To: Paul Senior who wrote (4888)8/30/1998 8:47:00 PM
From: Jurgis Bekepuris  Read Replies (2) | Respond to of 78507
 
Paul,

Well, Marty Whitman was buying all week, but
it did not do much good for his returns. ;-)
I would think that TAVFX by now owns 50% of
US semi-equipment companies and 50% of Japanese
banks. If things keep going this way,
we'll soon elect Marty Japanese PM and
will force Japan to buy American semi-equipment solving
all problems in one strike.

But what does Marty know anyway?

:-))))

Jurgis



To: Paul Senior who wrote (4888)8/31/1998 12:09:00 AM
From: James Clarke  Respond to of 78507
 
No offense taken - I completely agree with you from the inside (and I am talking about pension fund management, not mutual funds), but let me fill in the blanks as to how this insular world of institutional investing works. How the world really works it this. My firm's and just about every investment firm's clients will not let us hold more than 5% cash. If you do that and are wrong for one quarter, you lose half your clients. So its not an option. From my experience, I would guess that over half of value managers are very much in cash right now in their personal accounts. BUT THEY ARE NOT ALLOWED TO DO THAT PROFESSIONALLY. They want to, but can't. These same clients are going to be screaming next quarter - WHY DIDN'T YOU WARN US?!? This business is idiotic. If I could have managed our firm's accounts as I have managed my personal account our clients would be much happier right about now. But even if I could have I never would have because the clients, or rather their consultants (who really run this business on the institutional side) demand "market performance" - which means if you lose your clients' money, thats fine, as long as everybody else does too. At the bottom of a bear market, I'm sure these same consultants will be castigating us for being fully invested. This is another secret to Buffett's success - he has found a group of "clients" (investors in BRK) who will let him do what he does best without trying to second guess him every quarter. That is a rare luxury, and a valuable one - not just to him, but to his shareholders.

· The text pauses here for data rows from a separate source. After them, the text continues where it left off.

Simulation summary

wurtzite beryllium monoxide in No. 186 by PBE0@PBE -> computed smallest direct gap 10.21 eV [lab value: band gap = 10.5 eV (wurtzite, approximate value)]
rhombohedral dibismuth triselenide in No. 166, atomically thin sheet, layer number N = 1 by PBE+D3 -> computed smallest direct gap 1.279 eV [lab value: Bi2Se3 (tetradymite-type layered, R-3m): optical gap = 0.52 eV (few layers, film, 6 layers, optical absorption)]
orthorhombic germanium(II) sulfide by PBE0@PBE -> computed smallest direct gap 2.691 eV [lab value: smallest direct gap = 1.7 eV (single crystal, 20 K, photoreflectance)]
Si₃C in No. 156, (112̄0) surface plane, 6.7 Å slab by r²SCAN -> computed smallest direct gap 0.736 eV
rhombohedral tungsten(IV) sulfide, atomically thin sheet, layer number N = 1 by HSE06@PBE -> computed smallest direct gap 2.372 eV [lab value: bulk WS2 (3R, R3m): smallest direct gap = 2.06 eV (77 K, A exciton transition energy, exciton binding not added)]
ordered W₀.₅Mo₀.₅S₂ in No. 8 by PBE0@PBE -> computed smallest direct gap 2.764 eV [lab value: W0.5Mo0.5S2 (alloy, 2H, P63/mmc): smallest direct gap = 1.94 eV (80 K, reflectance spectroscopy)]
CuPt-ordered InP₀.₅As₀.₅ in No. 160, (112̄0) surface plane, 8.5 Å slab by HSE06@PBE -> computed smallest direct gap 1.602 eV
1T-hafnium(IV) sulfide, atomically thin sheet, layer number N = 1 by HSE06@PBE -> computed smallest direct gap 3.161 eV
2H-carborundum in No. 186, (101̄0) surface plane, slab thickness 10.7 Å, H-passivated by PBE0@PBE -> computed smallest direct gap 4.737 eV [lab value: bulk SiC (3C, F-43m): smallest direct gap = 6.0 eV (298 K)]
ilmenite cadmium metastannate, (0001) surface plane, 15.0 Å slab by PBE -> computed smallest direct gap 1.478 eV [lab value: bulk CdSnO3 (ilmenite, R-3): band gap = 3.07 eV]
rutile-type silicon(IV) oxide, (100) surface plane, 8.4 Å slab by PBEsol -> computed smallest direct gap 4.579 eV [lab value: bulk SiO2 (P42/mnm): optical gap = 8.75 eV (single crystal, 290 K, optical absorption threshold)]
α-GeSe in Pnma, sheet, 1 layer by GLLB-SC -> computed smallest direct gap 1.894 eV [lab value: GeSe (Pnma): smallest direct gap = 1.52 eV (nanostructure, 4 layers, diffuse reflectance)]
ordered W₀.₅Mo₀.₅Se₂ in No. 51, atomically thin sheet, 2 monolayers by HSE06@PBE -> computed smallest direct gap 1.816 eV [lab value: bulk W0.5Mo0.5Se2 (alloy, P63/mmc): smallest direct gap = 1.6 eV (80 K, reflectance)]
wurtzite gallium mononitride, (101̄0) surface plane, 11.2 Å slab by PBE0@PBE -> computed smallest direct gap 3.343 eV [lab value: bulk GaN (P63mc): band gap = 3.4 eV (bulk)]
SiSn in P63/mmc, (0001) surface, 20.7 Å film, hydrogen-capped by PBE+D3 -> computed smallest direct gap 0.501 eV
Ga5P4Sb in Imm2, (100) surface, 6.0 Å film by HSE06@PBE -> computed smallest direct gap 1.190 eV
wurtzite GaAs in P63mc by HSE06@PBE -> computed smallest direct gap 1.155 eV [lab value: GaAs (sphalerite, F-43m): band gap = 1.43 eV (at Γ)]
zinc silicon nitride (ZnSiN₂) in No. 156, (112̄0) surface plane, 7.7 Å slab by LDA -> computed smallest direct gap 1.074 eV
SnPtS₄ in No. 12 by HSE06@PBE -> computed smallest direct gap 1.853 eV
ordered Sc₀.₇₅Ga₀.₂₅N in No. 139, (100) surface plane, 11.2 Å slab by LDA -> computed smallest direct gap 0.817 eV
Y₂Si₃N₄O₃ melilite, (100) surface plane, 11.5 Å slab by WC -> computed smallest direct gap 1.655 eV
ordered W₀.₅Mo₀.₅Te₂ in No. 8 by rVV10 -> computed smallest direct gap 0.967 eV
ordered Hf₀.₅Ti₀.₅O₂ in No. 4, (001) surface plane, 10.1 Å slab by LDA -> computed smallest direct gap 2.564 eV
4H-stannic sulfide, atomically thin sheet, layer number N = 1 by PBEsol+D3 -> computed smallest direct gap 1.843 eV [lab value: bulk SnS2 (P-3m1): smallest direct gap = 2.88 eV (optical measurement)]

What do you think happens when you are an institutional investor who owns 5% of an illiquid company trading at half what it is worth? If a lot of your other investments look like that too (we know the feeling on this thread) you lose clients, you have to sell that stock whether you want to or not. And you can't pick your price - you HAVE to sell. And that drives the price down further, but you can't buy more. This is a vicious cycle that may explain why something like New Holland keeps falling no matter what it is worth. That is the game most value managers are in right about now. And it is gutwrenching.

These consultants proclaim to hire us to invest, but do not seem to know what the word means. That is why value managers like me do much better in their personal accounts - its not that we are screwing our clients - we would love to do the same for our clients, but it is nearly impossible. I hope this helps to clear up what is a secretive business, but one which has a lot to do with the day to day prices of your investments. (Mutual funds are a different game, but just as much a game. I'm talking about pension fund investing which I know.)

Now you know why I won't disclose who I work for.